These air masses interact in convergence zones, leading to abundant rainfall (if the movement is upward) or clear skies (if the movement is downward).

STUDYING CLIMATE (CONTINUED)

Climate zones are distributed in bands parallel to the Equator, influenced by convergence zones and topography. The Köppen-Geiger climate classification system categorizes climates based on precipitation and temperature, distinguishing five main types:

  • Tropical: Average annual temperature above 18°C, precipitation exceeding evaporation.
  • Dry: Average annual rainfall less than evaporation.
  • Temperate Humid: Mild temperatures, precipitation exceeding evaporation.
  • Continental: Cold temperate climate, precipitation exceeding evaporation.
  • Polar: Warmest month’s average temperature below 10°C.

ZONAL AND AZONAL CLIMATES

  • Zonal Climates: Correspond to their latitudinal climate zones.
  • Azonal Climates: Do not correspond to their latitudinal climate zones, influenced by factors like altitude.

CLIMOGRAMS

Graphs representing a location’s monthly rainfall and temperature over a year.

FEATURES

The rainfall scale should be double the temperature scale to accurately represent dry seasons.

INTERPRETING CLIMOGRAMS

  • Rainfall: Total rainfall, distribution throughout the year, months of maximum and minimum rainfall.
  • Temperature: Average annual temperature, annual temperature range (difference between the warmest and coldest month’s average temperatures).
  • Aridity: Periods where rainfall is below the temperature curve, indicating dry seasons.

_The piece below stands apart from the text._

3.767, 18.338], [2.076, 2.093, 18.336], [7.09, 0.42, 18.337], [3.748, 7.098, 18.331], [0.404, 5.437, 18.332], [7.92, 7.104, 20.466], [4.578, 5.433, 20.465], [1.238, 3.765, 20.467], [6.251, 2.095, 20.465], [2.91, 0.42, 20.466], [7.084, 4.6, 20.468], [3.744, 2.927, 20.468], [0.407, 1.259, 20.47], [5.416, 7.937, 20.466], [2.074, 6.266, 20.466], [0.403, 5.431, 22.6], [5.416, 3.762, 22.598], [2.074, 2.088, 22.596], [7.082, 0.425, 22.596], [3.74, 7.1, 22.597], [6.25, 6.271, 22.6], [2.907, 4.594, 22.6], [7.922, 2.93, 22.6], [4.579, 1.257, 22.594], [1.236, 7.934, 22.6]]}, "structure_relaxed_in_r2scan": {"lattice_angstrom": [[8.349, 0.0, 0.0], [0.0, 8.349, 0.0], [-3.766, -2.908, 40.977]], "species": ["Al", "Al", "Al", "Al", "Al", "Ta", "Ta", "Ta", "Ta", "Ta", "Al", "Al", "Al", "Al", "Al", "Al", "Al", "Al", "Al", "Al", "P", "P", "P", "P", "P", "In", "In", "In", "In", "P", "P", "P", "P", "In", "In", "In", "In", "P", "P", "P", "P", "In", "In", "In", "In", "P", "P", "P", "P", "In", "In", "In", "In", "P", "P", "P", "P", "In", "In", "In", "In", "P", "P", "P", "P", "In", "In", "In", "In", "P", "P", "P", "P", "In", "In", "In", "In", "P", "P", "P", "P", "In", "In", "In", "In", "P", "P", "P", "P", "Al", "Al", "Al", "Al", "Al", "Al", "Al", "Al", "Al", "Al", "Ta", "Ta", "Ta", "Ta", "Ta", "Al", "Al", "Al", "Al", "Al", "Al", "Al", "Al", "Al", "Al", "Al", "Al", "Al", "Al", "Al", "Ta", "Ta", "Ta", "Ta", "Ta", "Al", "Al", "Al", "Al", "Al", "Al", "Al", "Al", "Al", "Al", "Al", "Al", "Al", "Al", "Al"], "cartesian_positions_angstrom": [[8.345, 8.34, -16.273], [6.673, 3.323, -16.267], [1.67, 5.008, -16.262], [3.335, 1.661, -16.252], [5.008, 6.671, -16.252], [0.835, 2.502, -16.183], [7.508, 5.828, -16.182], [2.508, 7.51, -16.16], [5.834, 0.822, -16.16], [4.172, 4.165, -16.17], [7.515, 1.648, -14.132], [0.827, 6.683, -14.13], [1.659, 0.831, -14.106], [2.505, 3.326, -14.118], [5.838, 5.005, -14.117], [6.683, 7.501, -14.108], [8.347, 4.166, -14.118], [3.348, 5.833, -14.102], [4.993, 2.497, -14.102], [4.172, 8.339, -14.038], [6.663, 3.303, -12.604], [1.68, 5.028, -12.601], [8.345, 8.34, -12.592], [3.277, 1.697, -12.515], [5.065, 6.635, -12.515], [6.74, 6.337, -10.262], [1.607, 2.008, -10.262], [7.128, 2.264, -10.176], [1.218, 6.079, -10.175], [6.254, 0.138, -8.962], [2.092, 8.206, -8.962], [6.238, 4.252, -8.823], [2.109, 4.092, -8.822], [4.174, 4.174, -7.35], [4.173, 8.348, -7.461], [-0.001, 4.173, -7.327], [-0.001, 8.347, -7.421], [4.182, 6.288, -5.914], [4.166, 2.06, -5.914], [0.003, 6.284, -5.899], [-0.003, 2.062, -5.899], [6.262, 2.087, -4.428], [6.262, 6.262, -4.428], [2.087, 2.087, -4.428], [2.087, 6.262, -4.428], [6.262, 4.174, -2.952], [6.262, 0.0, -2.952], [2.087, 4.174, -2.952], [2.087, 0.0, -2.952], [0.0, 8.349, -1.476], [0.0, 4.174, -1.476], [4.174, 8.349, -1.476], [4.174, 4.174, -1.476], [0.0, 2.087, 0.0], [0.0, 6.262, 0.0], [4.174, 2.087, 0.0], [4.174, 6.262, 0.0], [2.087, 6.262, 1.476], [2.087, 2.087, 1.476], [6.262, 6.262, 1.476], [6.262, 2.087, 1.476], [2.087, 0.0, 2.952], [2.087, 4.174, 2.952], [6.262, 0.0, 2.952], [6.262, 4.174, 2.952], [4.174, 4.174, 4.428], [4.174, 8.349, 4.428], [0.0, 4.174, 4.428], [0.0, 0.0, 4.428], [4.188, 6.255, 5.916], [4.196, 2.084, 5.894], [-0.015, 6.269, 5.916], [-0.024, 2.09, 5.894], [6.26, 2.088, 7.408], [6.261, 6.262, 7.434], [2.086, 2.087, 7.317], [2.087, 6.262, 7.375], [2.178, 4.178, 8.833], [1.994, 8.345, 8.833], [6.13, 8.337, 8.934], [6.389, 4.188, 8.935], [4.016, 0.843, 10.152], [0.155, 3.334, 10.151], [4.268, 3.669, 10.266], [8.251, 0.508, 10.264], [7.93, 7.245, 12.486], [4.574, 5.29, 12.485], [3.011, 0.411, 12.576], [1.143, 3.773, 12.577], [6.251, 6.268, 14.026], [3.75, 7.08, 14.093], [0.403, 5.456, 14.092], [1.241, 7.94, 14.095], [2.913, 4.595, 14.094], [2.077, 2.093, 14.089], [5.43, 3.72, 14.09], [7.074, 0.466, 14.091], [4.617, 1.272, 14.118], [7.886, 2.915, 14.12], [2.076, 6.266, 16.138], [5.419, 7.93, 16.141], [7.084, 4.606, 16.142], [3.739, 2.927, 16.152], [0.414, 1.258, 16.154], [4.584, 5.427, 16.211], [7.919, 7.108, 16.212], [2.918, 0.419, 16.224], [1.235, 3.765, 16.226], [6.251, 2.094, 16.302], [7.928, 2.933, 18.348], [4.574, 1.253, 18.347], [1.243, 7.937, 18.331], [6.252, 6.268, 18.329], [2.909, 4.597, 18.331], [5.412, 3.771, 18.344], [2.076, 2.092, 18.336], [7.09, 0.416, 18.344], [3.747, 7.099, 18.329], [0.406, 5.435, 18.331], [7.922, 7.101, 20.475], [4.58, 5.433, 20.47], [1.24, 3.764, 20.477], [6.251, 2.093, 20.474], [2.91, 0.422, 20.474], [7.085, 4.599, 20.485], [3.744, 2.927, 20.483], [0.407, 1.258, 20.485], [5.416, 7.936, 20.482], [2.076, 6.267, 20.478], [0.405, 5.433, 22.632], [5.416, 3.762, 22.62], [2.075, 2.092, 22.624], [7.086, 0.423, 22.623], [3.744, 7.101, 22.619], [6.252, 6.268, 22.621], [2.907, 4.596, 22.622], [7.92, 2.929, 22.626], [4.581, 1.257, 22.622], [1.241, 7.936, 22.626]]}}, {"contact_face": "(110)", "contact_strains_percent": [2.6, -1.8], "area_angstrom2": 69.7, "formula": "Al52In32P36Ta15", "electron_barrier_eV": 0.36, "hole_barrier_eV": 0.97, "interface_energy_J_per_m2": 1.16, "rough_electron_barriers_at_the_semiconductors_upper_and_lower_faces_from_the_field_in_its_middle_eV": [0.47, 0.26], "k_mesh": [4, 4, 1], "largest_force_eV_per_angstrom": 0.063, "relaxation_settled": true, "thickest_mixed_layer_angstrom": 0.0, "contact_atoms": 67, "contact_atoms_over_3.6_angstrom_from_the_semiconductors": 51, "structure_from_the_learned_potential": {"lattice_angstrom": [[-8.349, 0.0, 0.0], [-4.174, -8.349, 0.0], [-0.608, -2.745, 40.912]], "species": ["Al", "Al", "Al", "Al", "Al", "Al", "Ta", "Ta", "Ta", "Al", "Al", "Al", "Al", "Al", "Al", "Al", "Al", "Al", "Al", "P", "P", "P", "P", "In", "In", "In", "In", "P", "P", "P", "P", "In", "In", "In", "In", "P", "P", "P", "P", "In", "In", "In", "In", "P", "P", "P", "P", "In", "In", "In", "In", "P", "P", "P", "P", "In", "In", "In", "In", "P", "P", "P", "P", "In", "In", "In", "In", "P", "P", "P", "P", "In", "In", "In", "In", "P", "P", "P", "P", "In", "In", "In", "In", "P", "P", "P", "P", "Al", "Al", "Al", "Al", "Al", "Al", "Al", "Ta", "Ta", "Al", "Al", "Ta", "Al", "Al", "Al", "Al", "Al", "Al", "Ta", "Ta", "Ta", "Al", "Al", "Al", "Al", "Al", "Al", "Al", "Al", "Al", "Ta", "Ta", "Ta", "Al", "Al", "Al", "Al", "Al", "Al", "Al", "Al", "Al", "Ta", "Ta", "Ta", "Al", "Al", "Al"], "cartesian_positions_angstrom": [[-8.669, -2.777, -16.607], [-8.671, -5.586, -16.603], [-4.498, -2.774, -16.559], [-4.498, -5.589, -16.561], [-4.49, -0.004, -16.531], [-0.316, -0.011, -16.532], [-2.399, -1.368, -15.257], [-10.747, -6.994, -15.256], [-6.604, -4.18, -15.178], [-2.483, -4.183, -15.086], [-6.551, -6.973, -15.062], [-6.552, -1.39, -15.065], [-8.8, -2.758, -13.99], [-8.797, -5.604, -13.99], [-4.5, -2.847, -13.875], [-4.497, -5.521, -13.873], [-0.257, -0.063, -13.67], [-8.61, -8.295, -13.666], [-7.163, -4.184, -12.523], [-4.192, -6.717, -11.886], [-4.188, -1.648, -11.893], [-8.255, -6.276, -11.762], [-8.252, -2.092, -11.764], [-2.09, -2.05, -10.42], [-10.441, -6.306, -10.418], [-6.131, -2.001, -10.27], [-6.135, -6.351, -10.268], [-2.138, -4.177, -8.97], [-6.221, -4.176, -8.889], [-10.442, -8.295, -8.798], [-2.093, -0.062, -8.799], [-0.006, -0.013, -7.336], [-4.18, 0.012, -7.335], [-8.377, -4.175, -7.466], [-4.154, -4.175, -7.382], [-4.173, -6.256, -5.905], [-8.348, -6.227, -5.922], [-8.348, -2.125, -5.922], [-4.173, -2.097, -5.905], [-6.262, -2.087, -4.428], [-2.087, -2.087, -4.428], [-6.262, -6.262, -4.428], [-10.436, -6.262, -4.428], [-10.436, -8.349, -2.952], [-6.262, -8.349, -2.952], [-6.262, -4.174, -2.952], [-2.087, -4.174, -2.952], [-4.174, -4.174, -1.476], [-8.349, -4.174, -1.476], [0.0, 0.0, -1.476], [-4.174, 0.0, -1.476], [-4.174, -2.087, 0.0], [-8.349, -2.087, 0.0], [-4.174, -6.262, 0.0], [-8.349, -6.262, 0.0], [-10.436, -6.262, 1.476], [-6.262, -6.262, 1.476], [-6.262, -2.087, 1.476], [-2.087, -2.087, 1.476], [-2.087, -4.174, 2.952], [-6.262, -4.174, 2.952], [-10.436, -8.349, 2.952], [-6.262, -8.349, 2.952], [-4.174, 0.0, 4.428], [0.0, 0.0, 4.428], [-4.174, -4.174, 4.428], [-8.349, -4.174, 4.428], [-8.342, -6.276, 5.895], [-4.189, -6.255, 5.926], [-4.19, -2.095, 5.928], [-8.343, -2.074, 5.897], [-2.077, -2.083, 7.364], [-6.286, -2.1, 7.406], [-10.424, -6.264, 7.361], [-6.286, -6.245, 7.403], [-10.339, -4.177, 8.808], [-10.378, -8.343, 8.876], [-6.205, -8.349, 8.876], [-6.487, -4.174, 8.918], [-4.222, -4.177, 10.006], [-8.286, -0.048, 10.35], [-8.286, -8.283, 10.354], [-8.452, -4.163, 10.719], [-3.969, -2.17, 11.538], [-3.969, -6.172, 11.558], [-8.285, -6.603, 12.395], [-8.294, -1.7, 12.411], [-2.047, -2.807, 12.803], [-10.395, -5.506, 12.814], [-5.084, -2.781, 13.544], [-5.082, -5.503, 13.552], [-5.164, -8.254, 13.566], [-5.169, -0.021, 13.579], [-7.207, -4.146, 14.706], [-7.18, -6.946, 14.808], [-7.18, -1.344, 14.808], [-3.036, -1.366, 14.865], [-11.388, -6.928, 14.872], [-3.04, -4.145, 14.972], [-9.265, -2.768, 16.101], [-9.267, -5.529, 16.099], [-5.098, -8.346, 16.221], [-9.27, -8.297, 16.224], [-5.102, -2.749, 16.242], [-5.102, -5.543, 16.243], [-7.18, -4.146, 17.564], [-3.018, -1.355, 17.6], [-11.367, -6.941, 17.601], [-2.98, -4.15, 17.604], [-7.192, -1.374, 17.55], [-7.189, -6.924, 17.549], [-9.267, -5.541, 18.887], [-5.103, -2.754, 18.935], [-5.102, -8.321, 18.928], [-9.267, -2.755, 18.894], [-9.276, -8.323, 18.926], [-5.103, -5.54, 18.934], [-7.19, -6.926, 20.279], [-3.011, -4.145, 20.285], [-7.19, -1.368, 20.28], [-11.355, -6.934, 20.297], [-7.184, -4.149, 20.28], [-3.001, -1.363, 20.298], [-9.273, -8.321, 21.633], [-5.102, -5.539, 21.646], [-9.271, -2.756, 21.642], [-9.273, -5.539, 21.621], [-5.102, -2.756, 21.654], [-5.101, -8.32, 21.646], [-3.012, -1.358, 23.002], [-11.367, -6.928, 23.007], [-7.187, -4.149, 22.998], [-7.183, -1.371, 22.996], [-7.18, -6.93, 23.009], [-3.005, -4.141, 22.997]]}, "structure_relaxed_in_r2scan": {"lattice_angstrom": [[-8.349, 0.0, 0.0], [-4.174, -8.349, 0.0], [-0.593, -2.759, 40.923]], "species": ["Al", "Al", "Al", "Al", "Al", "Al", "Ta", "Ta", "Ta", "Al", "Al", "Al", "Al", "Al", "Al", "Al", "Al", "Al", "Al", "P", "P", "P", "P", "In", "In", "In", "In", "P", "P", "P", "P", "In", "In", "In", "In", "P", "P", "P", "P", "In", "In", "In", "In", "P", "P", "P", "P", "In", "In", "In", "In", "P", "P", "P", "P", "In", "In", "In", "In", "P", "P", "P", "P", "In", "In", "In", "In", "P", "P", "P", "P", "In", "In", "In", "In", "P", "P", "P", "P", "In", "In", "In", "In", "P", "P", "P", "P", "Al", "Al", "Al", "Al", "Al", "Al", "Al", "Ta", "Ta", "Al", "Al", "Ta", "Al", "Al", "Al", "Al", "Al", "Al", "Ta", "Ta", "Ta", "Al", "Al", "Al", "Al", "Al", "Al", "Al", "Al", "Al", "Ta", "Ta", "Ta", "Al", "Al", "Al", "Al", "Al", "Al", "Al", "Al", "Al", "Ta", "Ta", "Ta", "Al", "Al", "Al"], "cartesian_positions_angstrom": [[-8.669, -2.775, -16.606], [-8.67, -5.572, -16.606], [-4.503, -2.774, -16.555], [-4.502, -5.57, -16.554], [-4.49, 0.008, -16.51], [-0.316, -0.006, -16.522], [-2.39, -1.361, -15.246], [-10.743, -6.983, -15.249], [-6.615, -4.173, -15.186], [-2.467, -4.173, -15.01], [-6.545, -6.965, -15.061], [-6.548, -1.38, -15.064], [-8.775,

Climograms can help identify climate types based on characteristic features:

  • The temperature curve’s shape (bell-shaped in the Northern Hemisphere, inverted bell-shaped in the Southern Hemisphere).
  • Annual temperature range (higher range indicates greater distance from the Equator and continentality).
  • Presence and timing of dry seasons (summer for Mediterranean climates, winter for some tropical climates, year-round for arid climates).